I know I keep referring to this phrase, but I have to say it again: "Out with the old, in with the new." I am finding that I don't agree with this. A part of me desperately wants to be able to just throw away any and all painful or embarrassing memories- and yet, we need these. They help shape who we are, provide learning opportunities about ourselves and others, and sometimes give a new perspective (<- this may not be the right word- I'm also very tired) on things. For example, my first college experience. When I left Peabody, I was miserable! It was a struggle to get out of bed in the morning in order to go to class. From there I bounced around, with less than satisfactory college experiences, until I came to Shenandoah. I can only describe coming to Shenandoah as coming home; for the first time, out of all the schools I had "tried on," I felt like I belonged. Would it really have been so special, would I really have been so in tune to that feeling, if I hadn't first experienced all those negative feelings at other schools? I don't think so. And I don't regret attending all those schools- looking back I can clearly see a journey in my leading up to my call today.

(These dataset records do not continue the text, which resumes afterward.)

First-principles data

1. ZrSn3Se6Te2 (space group P1, No. 1): rev-vdW-DF2 mean nearest-neighbour (NN) spacing 2.748 Å, unit-cell parameter a 6.903 Å, lattice constant b 7.391 Å, length of lattice vector c 7.426 Å, average bond length from Sn to its 6 closest atoms 2.836 Å
2. CdHg3SSe3 (space group Amm2, No. 38): LAK (remark: doubtful: it includes the strain energy of another functional's geometry) formation energy -0.25 eV/atom
3. Cs3KAg2SbAs (space group Pm): optB86b-vdW directional harmonic mean hole mass ⟨1/m_h*⟩⁻¹ 1.677 m₀, formation energy referenced to the Pm phases of Cs3KAg2Sb2 and Cs3KAg2As2 -3.733 meV per atom
4. In3GaSe3S, Pb_{Ga} in a sheet, sublattice concentration 1/4: r2SCAN workfunction 5.11 eV
5. FePt2 (space group I41/amd), (001) surface, 5.7 Å film: PBEsol+SOC workfunction 5.24 eV
6. Rb3TaSe2Po2 (space group Fmm2, No. 42), (110) facet, slab thickness = 17.0 Å: SCAN+rVV10 IP 4.93 eV
7. Ti3MoNi2 (space group P4/mmm, No. 123), Ti_{Ni}⁰, 24-atom cell, chemical potentials of the pure elements: HSE06 (remark: doubtful: it includes the strain energy of another functional's geometry) E_f 1.30 eV
8. In7GaAs5Sb3 (space group R3m, No. 160), As_{In}⁰ (site 5 of 7), 48-atom cell, chemical potentials of the pure elements: TM (remark: doubtful: it includes the strain energy of another functional's geometry) E_f 1.77 eV
9. YAuO2 (space group P63/mmc, No. 194), (10-10) facet, slab thickness = 12.2 Å: PBEsol E_vac − E_CBM 3.03 eV
10. AlBAs2 (space group R3m, No. 160), (11-20) facet, slab thickness = 7.3 Å: HSE06 E_vac − E_CBM 4.19 eV
11. MgLa3Pt2AuIn2 (space group Amm2, No. 38), Ag_{In}, sublattice concentration 1/8: PET-OMAD-S (machine-learned potential) substitution energy 0.58 eV
12. Ti3NbRu3Co (space group Amm2, No. 38), Al_{Co}, sublattice concentration 1/4: r2SCAN density of states within about 0.4 eV of the Fermi energy 0.462 states/eV per atom, degree of spin polarisation around E_F 21.54 %, total magnetization of the cell 5.459 μ_B, largest atomic spin magnetic moment 1.667 μ_B
13. Hf3RhAu2Al3 (space group P-62m), (10-10) surface, 17.3 Å film: PET-MAD-S 1.6 (machine-learned potential) surface energy per unit area 2.09 J/m²
14. CsCuZrSe3 (space group Cmcm, No. 63), V_{Cs}⁰, 36-atom cell, chemical potentials of the pure elements: r2SCAN E_f 2.81 eV
15. Zr3GaN (space group Cmcm, No. 63): MACE-MPA-0 (machine-learned potential) Debye characteristic temperature from elastic data 426.3 K
16. TiRhPdGa (space group I-4m2), Pb substituting for Ga, 1 in 8: r2SCAN density of states within about 0.4 eV of the Fermi energy 0.562 states/eV per atom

rVV10 gives a sheet of ordered ReS₀.₅Se₁.₅ (No. 2) (3L) a calculated direct gap E_g,dir of 1.098 eV.
r2SCAN gives strontium magnesium germanide (SrMgGe₃) (No. 63) an average volume per atom of 24 Å3/atom.
rigid-ion Morse (force field) predicts that the (112̄0) ilmenite-type zinc metastannate surface (No. 148) (5.3-Å-thick slab) has a γ_surf of 1.8 J/m2.
PBEsol predicts that the point defect V(N)⁰ (site 3 of 4) in Al₄ZnGeN₆ (No. 8) (36-atom simulation cell, with respect to the elemental phases) has a formation energy of 3.9 eV.
LDA predicts that intermetallic HfCuZn (No. 187) has a density of states within about 0.2 eV of the Fermi energy of 0.798 states/eV per atom and a mean carrier speed at the Fermi energy of 4.274 10⁵ m/s.
r2SCAN+D3(BJ) gives PtNbS₂TeSe (No. 1) an average distance from Te to its 3 nearest neighbors of 2.776 angstrom.
MACE-MPA-0 (machine-learned potential) gives intermetallic Ru₃Co₄Rh (No. 25) a transverse wave speed c_T in a polycrystalline solid of 3.342 km s⁻¹ and a Debye temperature (elastic) of 477.9 K.
PBEsol+DMFT predicts that a sheet of O3-cobalt dioxide (2L) has a largest long-lived d-shell local moment in the paramagnetic state of 0.659 μB, a max. instantaneous d moment of 1.557 μB and a mass enhancement factor of 1.888.
PBEsol gives a neutral O interstitial in Cd6SeTe5 (P1) (24-atom cell, from the pure elements) a formation energy of -0.2 eV.
HSE06 gives a neutral Ba vacancy in BaCu2Sb2 (P4/nmm) (30-atom cell, from the pure elements) (remark: doubtful: it includes the strain energy of another functional's geometry) a formation energy of 4.3 eV.
HSE06 gives the (010) Y₂Fe₂CSn₂ surface (No. 12) (6.1-Å-thick slab) (remark: doubtful) an E_vac − E_F of 4.1 eV.
r2SCAN predicts that a neutral Y vacancy (next to 2 Al and 4 Cl) in Y4AlCl5 (P-1) (30-atom cell, from the pure elements) has a formation energy of 0.8 eV.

I think this applies to all parts of our lives. Take our "love" lives. It's cliche, but is true; there is something to be learned from every relationship. All too often, it seems lessons learned come from the school of hard knocks, learned the hard way. Sometimes it isn't until after we have healed that we can step back, and look back, to see what we can take from that experience. But sometimes, even after we think we've healed, those old hurts will come out of nowhere to bite you in the butt. Even without that, sometimes in looking back we are able to see recurring themes. Maybe it's how we do (or don't) communicate, or how we react to a specific thing no matter the person we're with. Maybe it's not a thing, per say, but an actual person, that keeps popping in and out of your life.
This may just be rambling, but my point, in all of this, is that it's important to remember. All too often people tell you to forget- but I don't want to. I don't want to forget the lessons I've learned, or the people that have touched my life, or the things, both good AND bad, that have shaped me into the person that I am today.
I look forward to 2009- I think, and pray, that it brings a lot of positive change for me.

And that's all I have to say about that.